Asynchronous logging.
Using multiple log files for the same process for different logging abstractions. e.g. the process' activities are logged in a normal log file. And the process' stats (periodic statistics that you might be interested in) are logged in a separate stats log file.
Hmmm, binary or ascii log file format?
Ascii is bulkier, but binary requires
more processing. I have done both,
currently I use ascii
ASCII is good. More often than not, logs are meant to be used for debugging purposes. A human readable form eases and speeds this up.
However, if your logs are used mostly to record information which is used later on for analysis and generation of reports (e.g. stats or latencies etc.) a binary format would be preferred. You can go one step ahead and use a custom format along with a db service which does index based sorting, where the index can be a tuple of time with the event type.
--
One thing which may be helpful is to have a "maybeLogger" object which will accept log records for an operation which may or may not succeed, and then either ditch those records if the operation succeeds or fails in an uninteresting way, or log them if it does something interesting. This is relatively easy to do in something like .net. In an embedded system, it can only be done really easily if the amount of stuff to be logged is small enough to fit in free RAM, but one could probably use a garbage-collection-based approach to hold stuff in flash (have one 'stream' of data in flash for new log entries, and another for ones that are confirmed to be interesting; periodically move data which is known to be good from the first stream to the second).
Here's my $0.02.
I only log when I'm having a problem and need to track down the source. Usually this has to do with a customer's environment, so I can't just attach the debugger. My solution is to enable the Telnet port and use that to print out statements as to where the program is and values of variables.

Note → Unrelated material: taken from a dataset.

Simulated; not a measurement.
{"formula": "CuFeO3", "space_group": "R-3", "property": "surface energy and band edges", "of": {"face": "(1 0 -1 1)", "termination": "O, with Cu at 0.41 Å, O at 0.79 Å and Fe at 1.24 Å beneath it as cut"}, "method": {"name": "r²SCAN+U (U = 2.5 eV on Fe) on a slab, with HSE06 for the band edges that are marked so", "program": "dft", "known_error": "Magnets with a gap are untested, and on ten faces of other crystals ionisation energies were on average 0.8 eV too low in r²SCAN and 0.4 eV off in HSE06, and up to 1.7 and 1.1 too low. No slab in those tests had a U."}, "notes": ["The slab was started in the crystal's magnetic order, and no other was tried at the face.", "The band edges are the crystal's own, and leave out the face's states in the gap.", "The moments are sizes, for each element's outermost atoms, however deep those lie. Each is within a sphere whose radius is about 0.4 of its atom's shortest bond, so a change in that bond at the face changes the value by that alone.", "The cut breaks 16.9 Cu–O (1.97 to 2.01 Å) and 8.4 Fe–O (2.10 Å) bonds per nm², for the two new faces together.", "With a U, the d or f electrons at a face may have several states, and no other was sought.", "The slab is bare and stoichiometric. A learned potential (PET-OMat) chose its cut and starting positions, from which r²SCAN+U relaxed it, with its middle held. A reconstruction may have been missed.", "The remaining notes are on the crystal's structure and ground state.", "r²SCAN binds monovalent Cu in oxides too weakly against divalent Cu and the metal, by about 0.1 eV for each Cu atom in our test against measurement. So it makes Cu₂O unstable against CuO and Cu, though the real one is stable.", "r²SCAN+U can choose the wrong magnetic order, or give one to a crystal that really has none."], "caution": "The crystal's structure or ground state is in some doubt; see the notes after the results.", "values": {"surface_energy_J_per_m2": 1.5, "ionisation_energy_eV": 6.53, "electron_affinity_eV": 5.78, "ionisation_energy_hse06_eV": 7.23, "electron_affinity_hse06_eV": 5.5, "gap_at_face_eV": 0.24, "filled_surface_states_above_valence_top_eV": 0.36, "empty_surface_states_below_conduction_bottom_eV": 0.15, "tensile_surface_stress_averaged_over_directions_N_per_m": 0.2, "outer_atoms_move_out_from_slab_middle_A": {"O": -0.24}, "moment_within_spheres_of_topmost_atoms_μB": {"Cu": 0.57, "Fe": 3.09}, "their_moment_within_spheres_in_the_crystal_μB": {"Cu": 0.93, "Fe": 3.82}}, "structure": {"cell": {"a": 4.985, "c": 13.601}, "sites": [["Cu", "6c", 0, 0, 0.1534], ["Fe", "6c", 0, 0, 0.3563], ["O", "18f", 0.0026, 0.3066, 0.7504]], "relaxed_in": "r²SCAN+U (U = 2.5 eV on Fe)", "starting_structure": "a calculated one, made by putting other elements into a structure from the Materials Project or the Crystallography Open Database and relaxing it with the learned potential PET-OMat", "slab": {"atoms": 50, "thickness_A": 20.6, "surface_cell": {"a": 4.98, "b": 5.37, "gamma": 117.7}}}, "ground_state": {"method": "r²SCAN+U", "program": "dft", "energy_above_hull_meV_per_atom": 32, "magnetic_order": "ferrimagnetic"}, "notes_on_the_results": {"notes": ["The remaining notes are on the crystal's structure and ground state.", "The crystal has moments on Cu, which has no U, and in our tests on such compounds the gap in r²SCAN+U was typically a third of HSE06's."]}, "run_times": {"this_property": ["The learned potential PET-OMat, first guess at the structure, which DFT may not use (10 atoms): 12 s on 4 vCPUs (Intel Xeon).", "The learned potential PET-OMat, screening and relaxations of candidate slabs, 3 runs (at most 96 atoms): from 61 s (1 face) to 2.8 min (14 faces) on 16 vCPUs, summing to 4.9 min.", "r²SCAN+U relaxation in a fixed cell (30 atoms, 25 k-points, spin-polarised, cell with vacuum, 6 steps): 1.8 min on 4 vCPUs (Intel Xeon Platinum 8124M).", "r²SCAN+U relaxation in a fixed cell, 6 runs (spin-polarised, cell with vacuum): from 54 s (50 atoms, 25 k-points, 4 steps) to 3.9 min (30 atoms, 25 k-points, 11 steps) on 16 vCPUs (Intel Xeon), summing to 15 min.", "r²SCAN+U single point, 5 runs (spin-polarised): from 47 s (10 atoms, 288 k-points) to 4.4 min (10 atoms, 2,178 k-points) on 4 vCPUs, summing to 8.8 min.", "r²SCAN+U single point, 7 runs (spin-polarised, cell with vacuum): from 17 s (30 atoms, 12 k-points) to 3.9 min (50 atoms, 121 k-points) on 16 vCPUs (Intel Xeon), summing to 12 min.", "r²SCAN+U single point with band energies, 2 runs (50 atoms, 36 k-points, spin-polarised, cell with vacuum): 68 s (bands at 14 k-points) and 4.3 min (bands at 38 k-points) on 16 vCPUs (Intel Xeon).", "r²SCAN+U single point with band energies, 2 runs (10 atoms, bands at 1 k-point, spin-polarised): 12 s (81 k-points) and 21 s (6×6×6 k-mesh) on 4 vCPUs (Intel Xeon).", "HSE06 single point with band energies (10 atoms, 81 k-points, bands at 11 k-points, spin-polarised): 41 s on 16 vCPUs (Intel Xeon).", "HSE06 single point, 3 runs (30 atoms, spin-polarised, cell with vacuum): from 2.4 min (12 k-points) to 6.4 min (20 k-points) on 16 vCPUs, summing to 12 min.", "Together these used 14 vCPU-hours.", "These runs were for 3 cuts of its faces together."]}}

I do ASCII only because it's over telnet.
Another aspect of telnet is that it is pretty simple. It's a TCP port with text being thrown out. Very little processing other than the normal TCP headaches.
The log files are dumped as soon as I get them because I have not tried to capture and save a telnet session. I guess I could with WireShark, but I don't need a history of that session. I just need to find the problem and verify a fix.